Inflatality is technically the idea of a four-year-old boy.

The auspicious beginning: Australian game developer Rick Salter is driving past a car dealership. Like any respectable car dealership trying to hawk off cars, it had inflatable men.

Inflatable men. You know the type: strange fluorescent arms, like a nightmarish bouncy castle gone sentient, flailing in whatever wind they can gather. What do you even call those things? Inflatable men? ‘Wavers’ is the technical term, I think. Scary, weird creations those inflatable men.

 

“Daddy, they’re fighting.” That’s what Rick’s son had said back then. And he was right. Side-by-side, yellow and red, winging huge haymakers in the breeze. Imagine these inflatable men were actually in the process of settling some long borne grudge, how hilarious would that be?

One quick stroke of the chin later and Rick had an idea for a video game. That video game is Inflatality. A video game about inflatable men fighting to the inflatable death across a 2D plane. It’s fucking bonkers.

Inflatality has been one of the breakout stars at PAX Australia this year. It doesn’t make any goddamn sense.

Actually it makes all the sense in the world.

I’m handed the controller. I’m playing this game about inflatable men fighting.

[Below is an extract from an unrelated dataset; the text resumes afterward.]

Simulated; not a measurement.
{"formula": "BaZr(AsO4)2", "space_group": "P-3", "property": "effective masses", "method": {"name": "r²SCAN without spin–orbit coupling or phonons, as the bare bands' conductivity masses, averaged over each edge's carriers at 300 K", "program": "The DFT code and BoltzTraP2 26.3.1", "known_error": "We have no test on bands as narrow as its holes', whose masses depend strongly on the functional, and whose real carriers often hop as small polarons, while in our tests the electrons' masses of 12 semiconductors were 8% off HSE06's."}, "notes": ["A carrier's mass is the harmonic mean over directions.", "The distance to the next band is the least at one k-point, among the states within 0.1 eV of the edge.", "Coordinates of k are in the reciprocal axes of the conventional cell.", "The remaining notes are on the crystal's structure and ground state.", "The gap in r²SCAN is typically 20 to 30% too narrow, by our tests."], "structure": {"cell": {"a": 5.313, "c": 7.695}, "sites": [["Ba", "1a", 0, 0, 0], ["Zr", "1b", 0, 0, 0.5], ["As", "2d", "1/3", "2/3", 0.2557], ["O", "2d", "1/3", "2/3", 0.0407], ["O", "6g", 0.0805, 0.3361, 0.3307]], "relaxed_in": "r²SCAN", "starting_structure": "a calculated one from the Alexandria database"}, "values": {"electron_mass_mₑ": 1.8, "electron_masses_by_direction_mₑ": {"in the ab plane": 1.4, "along c": 5.1}, "electron_density_of_states_mass_mₑ": 4.0, "effective_density_of_conduction_states_at_300_K_per_cm3": 2e+20, "conduction_bottom_at": "M", "distance_to_the_next_conduction_band_eV": 0.41, "hole_mass_mₑ": 4.9, "hole_masses_by_direction_mₑ": {"in the ab plane": 4.3, "along c": 7.1}, "hole_density_of_states_mass_mₑ": 7.6, "effective_density_of_valence_states_at_300_K_per_cm3": 5.3e+20, "valence_top_at": "near k = (0.33, 0.33, 0.08)", "distance_to_the_next_valence_band_eV": 0.0}, "ground_state": {"method": "r²SCAN", "program": "dft", "energy_above_hull_meV_per_atom": 14, "magnetic_order": "none"}, "notes_on_the_results": {"notes": ["The remaining notes are on the crystal's structure and ground state.", "The crystal lies 14 meV per atom above another structure of this formula, one from the Materials Project in space group C2/m."]}, "run_times": {"this_property": ["r²SCAN single point with band energies, 2 runs (12 atoms, 48 k-points): 6 s (bands at 1 k-point) and 13 s (bands at 52 k-points) on 4 vCPUs (AMD EPYC).", "r²SCAN single point with band energies, 4 runs (12 atoms, 48 k-points): from 14 s (bands at 261 k-points) to 19 s (bands at 320 k-points) on 16 vCPUs (AMD EPYC), summing to 69 s.", "BoltzTraP2, band interpolation and Boltzmann transport (12 atoms, 7 bands, 567 irreducible k-points): 11 s on 4 vCPUs (AMD EPYC).", "Together these used 20 vCPU-minutes."]}}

In a weird way, in a correct way, it barely feels like I’m in control. This makes sense because I am an inflatable man. I am rooted to the spot. I am the most bendy rock-em sock-em robot ever. The left analogue stick allows me to duck and weave clumsily, the right analogue stick allows me to throw looping hooks that wouldn’t hurt a goddamn fly. But if I hit my inflatable man opponent enough times he will scoot off into the sky like a deflated balloon.

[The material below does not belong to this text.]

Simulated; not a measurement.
{"formula": "CuAuGa2Se4", "space_group": "I-4", "property": "elastic stiffness", "method": {"name": "r²SCAN, from the stresses under small strains with the atoms relaxed, at 0 K", "program": "dft", "known_error": "In our tests of r²SCAN on semiconductors and insulators without moments, the bulk modulus was typically 6% from the measured one (167 crystals), and the shear modulus 4%, mostly too high (57). The strained cells have tetrahedra with Blöchl's correction."}, "notes": ["The values leave out spin–orbit coupling.", "The remaining notes are on the crystal's structure and ground state.", "The ground state's two gaps alone don't show whether spin–orbit coupling has inverted the bands.", "r²SCAN puts Cu's and Ag's filled d levels too high, so such a compound's gap is typically 0.6 to 1.1 eV too narrow, and can close."], "caution": "Some of these results are doubtful; see the notes after them.", "values": {"bulk_modulus_GPa": null, "shear_modulus_GPa": null, "young_modulus_GPa": null, "poisson_ratio": null, "elastically_stable": null, "elastic_constants_GPa": null, "density_g_per_cm3": 6.42}, "structure": {"cell": {"a": 5.749, "c": 11.203}, "sites": [["Cu", "2a", 0, 0, 0], ["Au", "2c", 0, 0.5, 0.25], ["Ga", "2b", 0, 0, 0.5], ["Ga", "2d", 0, 0.5, 0.75], ["Se", "8g", 0.2363, 0.2606, 0.8811]], "relaxed_in": "r²SCAN", "starting_structure": "a calculated one from the Open Quantum Materials Database"}, "ground_state": {"method": "r²SCAN", "program": "dft", "energy_above_hull_meV_per_atom": 50, "magnetic_order": "none"}, "notes_on_the_results": {"notes": ["A strain of about 1% moves atoms by up to 0.16 Å, too far for the stresses to be taken as linear in it, so there are no reliable elastic constants. The crystal is very soft along that motion, or unstable. Atoms of the site Au move furthest, one of them roughly along a, under the strain ε₃ = −1%, ε₄ = −1.5%, ε₆ = −1.5% (x along a and y in the plane of a and b).", "A linear fit to the stresses all the same gives, in GPa, C₁₁ = 89.6, C₁₂ = 56.7, C₁₃ = 56.1, C₃₃ = 85.4, C₄₄ = 19.8, C₆₆ = 36.4, C₁₆ = −0.1 (atoms relaxed under strains of about 1%, x along a and y in the plane of a and b). Hill's mean of those gives a bulk modulus of 66.9 GPa and a shear modulus of 20.6 GPa. These numbers may be far off, and don't count as results."]}, "run_times": {"this_property": ["r²SCAN relaxation in a fixed cell for the elastic constants, 4 runs (8 atoms, 12×12×12 k-mesh): from 62 s (4 steps) to 2.6 min (8 steps) on 16 vCPUs (AMD EPYC), summing to 6.8 min."]}}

It’s like a hilarious, somehow harmless fist-fight between two drunk toddlers.

I lose the first battle. But with a better handle on the controls, I win the second. I enjoyed the experience. Inflatality is hardly Evo material, but it’s a stupid amount of fun in the right hands. Rock-em Sock-em Robots is an apt comparison. There’s hardly any skill involved. In fact, it barely even feels like you’re in control at all. Inflatality feels like a constant struggle against physical forces you cannot possibly understand or harness, but that’s how a game like this should feel.

In a strange way Inflatality is more about the crowd behind me, cheering on every inflatable slap like it was some twisted gladiatorial duel to the inflatable death. They’re hollering and baying, waiting for one of us to flap lifelessly into the void and I thought to myself, this isn’t a video game, it’s a spectator sport.

This is a game for drunk people. For people who just want to mess around and slap each other with zero real life consequences. For people who want to laugh at the absurdity of two inflatable men fighting. Truly, I am glad this video game exists.

Rick Salter’s son had the right idea. Even if those inflatable men aren’t fighting, they damn well should be. That’s the kind of world I want to live in.